The Japanese car maker announced last week that its new “congestion minimization” app — tested by drivers for six months on a public access road between two cities in Jakarta, Indonesia — is effective at delaying the development of traffic jams by up to six minutes. It can also improve fuel efficiency by more than 20 percent.
The app’s acceleration-monitoring system is based on the principle that vehicles moving at different average speeds are often the cause of traffic congestion. By monitoring whether a car’s speed is aligned with the other vehicles around it, the app can clue a driver in as to when he or she needs to slow down or speed up.
And the app’s simple display lets drivers monitor their driving at a glance. If the car’s speed is aligned with the other vehicles around it, the app display stays green. If the driver needs to monitor speed to avoid getting too close to the car ahead of it, the app display turns blue.
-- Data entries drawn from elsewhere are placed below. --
First-principles data

PBEsol gives Cd2STe (Pmc2_1) a lattice constant a of 4.361 Å, a lattice constant b of 7.524 Å, a lattice constant c of 7.120 Å, a density of 5.465 g/cm³ and a mean distance to the nearest neighbour of 2.604 Å.

MS0 predicts that Zr5Ru4Co (P4/mmm) has a calculated band gap of 0.0 eV.

HSE06+D3 gives C13H12N2O2 (P-1) ((001) plane strained biaxially by +1.6%) a mean electron effective mass of 7.81 m_e.

LDA predicts that CAl4F6O (R3m) has a calculated band gap of 2.4 eV.

DD-RSH-CAM predicts that CSe2 (Pa-3) has a calculated band gap of 4.9 eV.

r2SCAN+D3(BJ)-ATM gives C4H4As8 (P2_1/c) (at p = 2 GPa) a calculated band gap of 0.0 eV.

r2SCAN gives HgMg4Se2Te3 (R3m) (+1.6% [11-20] uniaxial strain) a calculated band gap of 1.2 eV.

r2SCAN+SOC gives V2WSi6 (C222) (+1% [001] uniaxial strain) a volume of 13 Å³/atom.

Calculated properties

## non-crystalline Al2O3 with 7.2 surface OH groups per square nanometer, reaction [C2H5O]* + Mo(NtBu)2(NMe2)2 → NMe2* + [C2H5O]Mo(NtBu)2(NMe2) (Mo(NtBu)2(NMe2)2 = bis(tert-butylimido)bis(dimethylamido)molybdenum) at a full inhibitor layer of ethanol (bound by EtOH + OH* → C2H5O* + H2O; 5.4 per nm²), 1.11 nm² periodic slab model
r²SCAN+rVV10 results
remark: not checked against measurements; from a constrained structure, not a true saddle; one patch of a glass that a learned potential made; the constraint may raise the top; the products lie above the transition state; the slab has a lower form
ETS relative to the separated reactants: 0.99 eV

## the gas-phase reaction Mg(guan)2 → Mg(guan) + guan, guan: N,N'-diisopropyl-2-dimethylamidoguanidinato
PBE0-D3(BJ) results
remark: not checked against measurements
bond dissociation enthalpy (BDE) at 298 K: 422.6 kJ/mol
ΔS of reaction at T = 298 K and p = 1 bar: 220 J/(mol K)

## hydrolytic Si–F bond cleavage by aqueous acid (H3O⁺) in the SiH2(SiH3)–F cluster model of halogen-etched Si, with 3 extra explicit water molecules and 1 M etchant, via an associative route
LC-ωPBE-D3(BJ)/SMD//B3LYP-D4 results
remark: this method missed its lab check; no saddle was found, so a constrained structure stands in for it; probably too high, as the hydronium must stay beside the bond
G(TS1) − G(separated reactants) for Si–O formation at 25 °C: 56.8 kJ/mol

## short-circuited TiN(111)/Hf0.5Zr0.5O2(001)/TiN(111) capacitor with a polar Pca2_1 film and Ti-terminated electrodes, 8 cation planes thick, ordered alloy, rock-salt TiN strained to fit the film, abrupt single-domain model, polarization counted from cubic fluorite, with 1/2 O removed for each outermost cation at its top interface, polarized away from the top interface, at the interface that the polarization points toward
r²SCAN+rVV10 results
remark: not checked against measurements; the film became distorted at an interface; the film reconstructed here
number of contacts per unit area between film O and electrode Ti atoms: 22.7 per nm²
smallest interatomic separation between film-side O and electrode-side Ti: 2.09 Å
average O–Ti contact length (O in the film, Ti in the electrode): 2.18 Å
number of contacts per unit area between film Hf and electrode Ti atoms: 12.6 per nm²
smallest interatomic separation between film-side Hf and electrode-side Ti: 2.87 Å
average Hf–Ti contact length (Hf in the film, Ti in the electrode): 3.27 Å

## gas-phase DEA reaction GaCl2 + e⁻ → GaCl + Cl⁻
CCSD(T)//ωB97X-D3(BJ) results
remark: not checked against measurements
thermochemical threshold at 0 K: -1.57 eV

## SnO2 (P42/mnm) with H on 1.04% of the O sites (5.7×10²⁰ cm⁻³), periodic array of neutral dopants, at the undoped r2SCAN lattice, no spin-orbit coupling
TASK on r²SCAN geometries results
remark: not checked against measurements
Fermi level relative to the conduction band minimum: 0.731 eV

## monoclinic HfO2 (P2_1/c, monoclinic), point defect Mo(i), charge +2, spin 1, about Ci symmetry, nucleus: Mo with 6 O at 2.05 to 2.37 Å and 2 Hf at 2.56 Å, part of the defect and with the most spin
r²SCAN on HSE06 geometries results
remark: not checked against measurements; the ground state is unsure
⁹⁵Mo quadrupolar coupling constant CQ: -12.3 MHz

## SnCl2⁻ + Br dissociation channel of isolated SnCl2Br⁻
ωB97M-V//ωB97X-D3(BJ) results
remark: not checked against measurements
ΔE_diss(0 K): 3.73 eV

## hexagonal La2O3 (P-3m1), N on O's site next to a vacancy of La, charge +1, spin 1/2, on the O site with 4 La at a mean 2.39 Å, about C1 symmetry, nucleus: La with 7 O at 2.30 to 2.78 Å, 3.73 Å from the atom with the most spin
r²SCAN on HSE06 geometries results
remark: the isotropic part lacks core polarization
A_iso(¹³⁹La): 22.4 MHz
anisotropic HF constant b of ¹³⁹La (defined by A∥ = a + 2b): 2.53 MHz

## (0001)-oriented β-Si3N4 with surface concentrations of 6.0 × 10¹⁴ NH2/cm² and 6.0 × 10¹⁴ NH/cm², N atom (in ClH3NSi; bonded to 2 H and Si; accepting an H bond from N) of the adsorbed product of the step N-SiHCl2* + NH3 → N-SiHCl(NH2)* + HCl (earlier: SiHCl3 binds at N-H and loses Cl as HCl), adsorbed at a surface density of 0.67 × 10¹⁴ per cm²
r²SCAN on r²SCAN+rVV10 geometries results
remark: the product may have lower forms
ground-state q_Bader(N): -1.62 e
QTAIM charge of N in the presence of the core hole, including the hole's charge: -1.40 e
adsorbate's uptake of Bader electrons in response to core ionisation (overstates the charge transfer): 0.13

## c-In2O3, point defect S(O), charge +3, spin 1/2, about C1 symmetry, nucleus: In with 5 O at 2.07 to 2.25 Å and 1 S at 2.63 Å, 2.63 Å from the atom with the most spin
HSE results
remark: this charge is never the stable one; the isotropic part lacks core polarization
isotropic hyperfine coupling constant a_iso for ¹¹⁵In: -93.9 MHz
axial component of the ¹¹⁵In hyperfine tensor, (A∥ − a_iso)/2: 2.92 MHz

## gas-phase dissociative electron attachment e⁻ + Sb(vinyl)3 → Sb(vinyl)2 + C2H3⁻
r²SCAN-D4//ωB97X-D3(BJ) results
remark: not checked against measurements
thermochemical threshold at 0 K: 1.94 eV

First-principles data

We ran r²SCAN on cubic Co2Pd [Fd-3m] and found that its total magnetic moment per atom is 1.40 Bohr magnetons per atom. When half-Heusler CePtBi is calculated with r2SCAN+rVV10, the total magnetic moment per atom is 0.00 Bohr magnetons per atom. We ran r2SCAN+rVV10 on monoclinic Na3Pa2NpSe6 [C2/m] and found that its total magnetic moment per atom is 0.67 Bohr magnetons per atom. We ran r2SCAN+U on NaFe(PO4)F [Pbcn] and found that its total magnetic moment per atom is 0.00 Bohr magnetons per atom. We ran r²SCAN on tetragonal Y3Ag2 [I4/mmm] and found that its total magnetic moment per atom is 0.00 Bohr magnetons per atom. We ran r2SCAN+rVV10 on tetragonal Rb4IrSbCl12 [P4/mmm] and found that its total magnetic moment per atom is 0.01 Bohr magnetons per atom. We ran r²SCAN on orthorhombic Pt2MnIn [Pmmn] and found that its total magnetic moment per atom is 0.00 Bohr magnetons per atom. We ran r²SCAN on orthorhombic Ni4Pt [Imma] and found that its total magnetic moment per atom is 0.69 Bohr magnetons per atom.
crystal	case	functional	remark	result
Ru(CH3C(O)CHC(CH2)O)(acac)2 adsorbed on Ru(0001)	acac: acetylacetonate	optB88-vdW//rev-vdW-DF2	the same calculation in rev-vdW-DF2 missed its lab check; close to its periodic image, so may depend on the cell's size	formation energy (against Ru(s), CH4(g), H2O(g) and H2(g)) 12.24 eV
cyclo[C(CH₂CH₃)CH₂CH₂CHCH] surface species on molybdenum (110)	-	r²SCAN+rVV10//rev-vdW-DF2	the same calculation in rev-vdW-DF2 missed its lab check	formation energy (against CH4(g) and H2(g)) 4.91 eV
Cl on O's site in amorphous InGaZnO4	at an O site originally bonded to Ga at 1.83 Å, Ga at 1.85 Å, Zn at 1.96 Å, Fermi level at the conduction band minimum, against ½Cl2 and ½O2	hybrid DFT (HSE06)	a learned potential made the glass; not checked against measurements; one site in one model; the ion has left its site, so it's more like an interstitial near a neutral vacancy	formation energy (charge -1) 3.50 eV
CH2CHCHCH2O adsorbed on Rh(111)	-	r²SCAN+rVV10//rev-vdW-DF2	the same calculation in rev-vdW-DF2 missed its lab check; the slab's lower magnetic state isn't used	formation energy (against CH4(g), H2O(g) and H2(g)) 3.45 eV
Ni(cyclo[CCHCHCHCH])Cp adsorbed on Ni/Si-terminated NiSi(111)	-	optB88-vdW//rev-vdW-DF2	the same calculation in rev-vdW-DF2 missed its lab check	formation energy (against Ni(s), CH4(g) and H2(g)) 9.71 eV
DFT results

Q: What does ωB97M-V//ωB97X-D3(BJ) give for gaseous AlF2Br (name: bromodifluoroaluminium)?
A: The contribution of aluminum 3s atomic orbitals to the molecular orbital holding the excess electron in the relaxed anion is 42 %, the contribution of aluminum 3p atomic orbitals to the molecular orbital holding the excess electron in the relaxed anion is 27 %, the contribution of bromine 4p atomic orbitals to the molecular orbital holding the excess electron in the relaxed anion is 11 %, the contribution of fluorine 2p atomic orbitals to the molecular orbital holding the excess electron in the relaxed anion is 8 %, the residual weight of the relaxed anion's extra-electron orbital after projecting out the occupied free-atom shells is 11 % and the root-mean-square (RMS) radius of the orbital occupied by the extra electron in the geometry-optimized anion is 2.0 Å.

Q: What does ωB97M-V//ωB97X-D3(BJ) give for gaseous AlCl(NMe2) (name: chloro(dimethylamido)aluminium)?
A: The contribution of aluminum 3s atomic orbitals to the molecular orbital holding the excess electron in the relaxed anion is 50 %, the contribution of aluminum 3p atomic orbitals to the molecular orbital holding the excess electron in the relaxed anion is 28 %, the contribution of chlorine 3p atomic orbitals to the molecular orbital holding the excess electron in the relaxed anion is 9 %, the residual weight of the relaxed anion's extra-electron orbital after projecting out the occupied free-atom shells is 5 % and the root-mean-square (RMS) radius of the orbital occupied by the extra electron in the geometry-optimized anion is 2.0 Å.

Q: What does ωB97M-V//ωB97X-D3(BJ) give for gaseous Al(CF3)2 (name: bis(trifluoromethyl)aluminium)?
A: The contribution of aluminum 3s atomic orbitals to the molecular orbital holding the excess electron in the relaxed anion is 43 %, the contribution of aluminum 3p atomic orbitals to the molecular orbital holding the excess electron in the relaxed anion is 36 %, the contribution of carbon 2p atomic orbitals to the molecular orbital holding the excess electron in the relaxed anion is 6 %, the contribution of fluorine 2p atomic orbitals to the molecular orbital holding the excess electron in the relaxed anion is 6 %, the contribution of carbon 2s atomic orbitals to the molecular orbital holding the excess electron in the relaxed anion is 5 % and the residual weight of the relaxed anion's extra-electron orbital after projecting out the occupied free-atom shells is 5 %.

Task: estimate the ωB97M-V//ωB97X-D3(BJ) result for gaseous AlCl(OSiH3) (name: chloro(siloxo)aluminium).
Answer: contribution of aluminum 3s atomic orbitals to the molecular orbital holding the excess electron in the relaxed anion 53 %, contribution of aluminum 3p atomic orbitals to the molecular orbital holding the excess electron in the relaxed anion 22 %, contribution of chlorine 3p atomic orbitals to the molecular orbital holding the excess electron in the relaxed anion 12 %, residual weight of the relaxed anion's extra-electron orbital after projecting out the occupied free-atom shells 5 % and root-mean-square (RMS) radius of the orbital occupied by the extra electron in the geometry-optimized anion 1.9 Å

Honda tested the smartphone app as part of two distinct systems. In the stand-alone system, one vehicle used a smartphone equipped with the app to determine synchronicity with the cars around it. In the interactive system, multiple cars were connected to a cloud server through the app, which provided synchronized assistance to each driver. [See also: How Hackers Could Trigger Traffic Jams with Smartphones ]
Both systems were effective in delaying the development of congestion and in improving fuel efficiency.
While there are several traffic flow monitoring apps available for smartphones, Honda’s is among the first to help stop traffic jams before they start. If it catches on, the company said their app could improve the safety and efficiency of the cars that use it, as well as hundreds of other vehicles operating on the same roads.